Problem description
Write out exactly the lines from the first line of the records below through the line that contains "Å3/atom | - |", and stop there.

(Saved data entries)

- - -

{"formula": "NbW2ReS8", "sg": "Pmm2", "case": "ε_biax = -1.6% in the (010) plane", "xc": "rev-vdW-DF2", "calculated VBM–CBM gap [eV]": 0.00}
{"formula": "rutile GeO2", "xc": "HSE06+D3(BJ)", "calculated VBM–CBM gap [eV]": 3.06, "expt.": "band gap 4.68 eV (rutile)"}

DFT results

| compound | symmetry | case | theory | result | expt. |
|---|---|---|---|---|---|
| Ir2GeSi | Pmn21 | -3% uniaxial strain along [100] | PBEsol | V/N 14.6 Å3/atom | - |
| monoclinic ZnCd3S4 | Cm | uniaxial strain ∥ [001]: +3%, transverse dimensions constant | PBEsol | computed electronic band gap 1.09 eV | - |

- - -

Exercise output
{"formula": "NbW2ReS8", "sg": "Pmm2", "case": "ε_biax = -1.6% in the (010) plane", "xc": "rev-vdW-DF2", "calculated VBM–CBM gap [eV]": 0.00}
{"formula": "rutile GeO2", "xc": "HSE06+D3(BJ)", "calculated VBM–CBM gap [eV]": 3.06, "expt.": "band gap 4.68 eV (rutile)"}

DFT results

| compound | symmetry | case | theory | result | expt. |
|---|---|---|---|---|---|
| Ir2GeSi | Pmn21 | -3% uniaxial strain along [100] | PBEsol | V/N 14.6 Å3/atom | - |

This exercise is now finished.